The darkness hampered our depth perception. Showing only their masthead lights, each yacht ahead was not easily perceived from astern, and although our leader must have been creeping through the channel steadily, the yacht second in line would move a little too slowly for a minute or so, until its skipper realized his error and increased his speed in order to compensate. The third vessel was making essentially the same delayed reactions with the yacht ahead of it, and the effect only amplified itself as it transmitted back through the line. Suka was last in line, and I found myself alternately reversing full power to avoid slamming into the yacht ahead, and gunning the engine in order to close a rapidly widening gap. Eventually, the cavalcade reached open water, and inasmuch as none of its members ran into each other, or ran aground, we deemed the departure a success.

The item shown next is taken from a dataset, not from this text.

DFT results

Crystal & Symmetry & Theory & Width of the hyperbolic region [eV] & Mean ε2 over 800–2500 nm (interband only, no Drude term) \\
\hline
La$_{3}$Ni$_{2}$Sn$_{7}$ & Cmmm, No. 65 & r2SCAN meta-GGA & 0.00 & 42 \\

Having escaped the boisterous Indian Ocean a month ago, we now recouped it, only to find its seas bulbous and nauseating. Clearly, we had lost our sea legs. The wind was zilch; a light drizzle fell; and initially Suka bucked a heavy adverse current, probably a giant back-eddy in the Agulhas' southwesterly flow. But these effects lessened as we motored farther off-shore. Each sailboat went its own way, some holding closer the dark shoreline, others seeking the relative safety of the offing. And as such, the masthead lights of our companions soon dispersed into the blackness of night.

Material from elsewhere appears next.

Calculated properties

When an atomically thin sheet of VSnS4 (vanadium tin sulfide) is calculated with PBEsol (remark: doubtful: the average over energy may be far from the value at the Fermi level itself, and can even change the other way), the density of states within about 0.4 eV of the Fermi level is 0.503 states/eV per atom.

Making her way purposefully as her engine droned with reassuring steadiness, for an hour the little brig rolled heavily, side to side. Then a south-west breeze sprang forth and allowed us to make sail, and this greatly ameliorated the disconcerting rolling. We motor-sailed throughout the night, gazing at a forlorn coastline void of lights save for a beacon at so-called Port Durnford. Also, we stood well seaward, against the probability of an inshore set. Miles off-shore hereabouts, the 100 fathom curve is where the Agulhas Current is purportedly the strongest. Yet while following it we detected little favorable drift.

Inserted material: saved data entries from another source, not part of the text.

Computed values

formula  system  theory  remark  result
CH3CHOH* → CH2CHOH* + H* on Cu(111)  -  rev-vdW-DF2  this method missed its lab check  forward activation barrier from the adsorbed reactant 0.81 eV
7-layer MoS2 with AbA BcB CaC AbA BcB CaC AbA stacking  sites lettered from the bottom, anions in capitals  DFT (LDA)  not checked against measurements  van der Waals gap between the facing atomic planes of layers 1 and 2 from the bottom 2.891 Å; van der Waals gap between the facing atomic planes of layers 2 and 3 from the bottom 2.895 Å; van der Waals gap between the facing atomic planes of layers 3 and 4 from the bottom 2.895 Å; van der Waals gap between the facing atomic planes of layers 4 and 5 from the bottom 2.895 Å; van der Waals gap between the facing atomic planes of layers 5 and 6 from the bottom 2.894 Å; van der Waals gap between the facing atomic planes of layers 6 and 7 from the bottom 2.892 Å
gas-phase dissociative ionization e⁻ + ZnMe(NEt2) → ZnMe + NEt2⁺ (rearranged) + 2 e⁻  -  B2GP-PLYP-D3(BJ)//ωB97X-D3(BJ)  not checked against measurements  thermochemical onset at 0 K 8.16 eV
sapphire (Al2O3)  oxygen self-interstitial, net spin 2 μB at charge +2 and 1 μB at charge +1  DFT-HSE06  the same atoms are lower as another defect; the spin is unsure; from an extrapolated curve; such values missed their lab check  structural relaxation energy of the q = +2 state from the atomic positions of the q = +1 state 1.09 eV; Huang-Rhys parameter for charge state +2, from the relaxed geometry of charge state +1 18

Dawn found us 15 miles off-shore plying the 100 fathom curve. The south-westerly might have been heralding the assault of another gale, so with land now illuminated we moved inshore seven miles. As the day progressed, the wind increased and veered nor-west, as we had hoped, and thus it propelled the brig happily along the coast throughout the afternoon.
We traveled full tilt in hopes of reaching Durban's harbor before nightfall, and eventually, while peering directly into the late afternoon sun, we perceived a number of huge ships anchored directly off-shore. These undoubtedly indicated the whereabouts of the harbor entrance. While approaching closer, we sailed into a regatta of some sort. The local yachts were out for an afternoon's disporting, and this lively event lessened the seeming gravity of our plight.